Protest is, of course, meaningful, sustainable and effective only when it is collective. But as important as the communities that protest are the individuals that act as igniters, leaders and carriers of the protest. In this sense, the Çoruh offers us a variety of different portraits. These portraits on the one hand demonstrate the diversity of modalities of protest the people of the region engage in against ecocide, and on the other inspire us.
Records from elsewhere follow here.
Computed values

HSE06-D3(BJ)//r2SCAN+rVV10 gives the reaction [C4H10O3P]H* + Hf(MeCp)2Me(OMe) → [C4H10O3P]Hf(MeCp)2(OMe)* + CH4 (Hf(MeCp)2Me(OMe) = methoxo(methyl)bis(methylcyclopentadienyl)hafnium) at a full inhibitor layer of butylphosphonic acid (bound by BuPO3H2 + OH* → PC4H10O3* + H2O; 3.3 per nm²) on amorphous HfO2 with 6.7×10¹⁴ OH/cm² (simulation cell cross-section 1.19 nm²) (remark: not checked against measurements; one patch of a glass that a learned potential made; other bonds change too) a reaction energy before product desorption, relative to the separated reactants of -1.18 eV and a reaction energy from the separated reactants to the separated products of -1.97 eV.
r2SCAN+rVV10 predicts that the reaction Ru(tmm)(CO)3 → Ru(tmm)(CO)2* + CO* (Ru(tmm)(CO)3 = tricarbonyl(trimethylenemethane)ruthenium) at a full inhibitor layer of hexanethiol (bound by HexSH → C6H13S* + ½ H2; 5.6 per nm²), less one molecule per cell, on bare TiN(100) (1.78 nm² cell) (remark: not checked against measurements) has a reaction energy before product desorption, relative to the separated reactants of 1.60 eV.
r2SCAN+rVV10//rev-vdW-DF2 gives the reaction cyclo[CH(SiI)CHCHCHCH]* → (Cp)* + SiI* on Si-terminated MnP-type RhSi(011) (axes b < a < c) (remark: not checked against measurements) a ΔE_rxn (species adsorbed separately) of 0.73 eV.
rev-vdW-DF2//r2SCAN+rVV10 gives the reaction MoO2Cl2 → MoO2Cl* + Cl* at a full inhibitor layer of butylphosphonic acid (bound by BuPO3H2 → PC4H10O3* + ½ H2; 5.9 per nm²), less one molecule per cell, on Mo(110) (clean surface) (simulation cell cross-section 1.54 nm²) (remark: not checked against measurements; its electronic state is in doubt; other bonds change too; the reference layer relaxed to a lower form) a reaction energy before product desorption, relative to the separated reactants of -0.83 eV.
HSE06-D3(BJ)//r2SCAN+rVV10 predicts that the etch step (*Ge)SiF3 + F2(g) → *GeF + SiF4(g) (F2 breaking the last Si-Ge back bond; once the site has reacted with 2 F2) on Si0.5Ge0.5(100)-(2×1) with one F per dimer atom (reactant-state bonds at one Si centre: r(Si–F) = 1.56/1.59/1.59 Å, r(Si–Ge) = 2.36 Å, cell area = 1.22 nm²) (remark: not checked against measurements; one random arrangement of the alloy) has a reaction energy from the separated reactants to the separated products of -6.68 eV.
r2SCAN+rVV10//rev-vdW-DF2 gives (CH3)3CNH2(ads) → CH3C(CH2)(CH3)NH2(ads) + H(ads) on the Ru(0001) surface (remark: not checked against measurements) a ΔE_rxn (species adsorbed separately) of -0.42 eV.
RPBE//r2SCAN+rVV10 gives the reaction SiH2(g) → SiH2* (addition to dangling bonds; the Si atom bridges the two sites) at two neighbouring atoms of a step's edge (bare C and bare C) on 4H-polytype SiC, (0001) surface with bilayer steps, remaining dangling bonds terminated by H (periodic surface cell, 2.62 nm²) (remark: not checked against measurements; a structure isn't fully relaxed) an energy of reaction, from isolated reactants to product of -3.54 eV.
rev-vdW-DF2 predicts that the reaction MoH2Cp2* → MoH2(Cp)* + (Cp)* on Mo/N-terminated β-Mo2N(001) (remark: this method puts whole depositions too far uphill) has a ΔE_rxn (species adsorbed separately) of -0.38 eV.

An artist who started a world-class museum in his village, a former expat who returned home with all his acquired experiences to work the land as a small-scale farmer in the Bayburt countryside, and a woman activist rushing to all the environment-related issues in the region… The intersections of these portraits of people with different motivations and utterly dissimilar backgrounds show us just how broad-ranging our shared commons actually is.  

This study we have carried out as the MAD team traces the ecocide and ecological destruction inflicting the various valleys and basins of our land in differing forms and intensities, and hears the story of this destruction directly from those who are experiencing it. But it is not as a lament that we listen to the hill-and-dale stories of the Çoruh. We aren’t in the aftermath of destruction, simply shedding tears at the ruin behind us. For the destruction is also not yet complete. The Çoruh continues to give hope to those insisting to stay and even to those attempting to return. Those who have been able to re-establish themselves in their village, their valley and their fields after a short break allow us to discuss “what kind of a return to the village” is possible. Even more importantly, though, we hope these narratives of the Çoruh to function as building blocks of an effort to regenerate life in the wake of destruction, an ecological restoration we know we will soon have to undertake. It is for this reason that it becomes particularly crucial to keep a proper record of destruction. For our field research shows us that comprehensive ecological destruction as has befallen the Çoruh Basin can only be overcome with a brand new, more just, more ecological, and more democratic vision – and not with the promise of turning the clocks back to how things were immediately prior to destruction.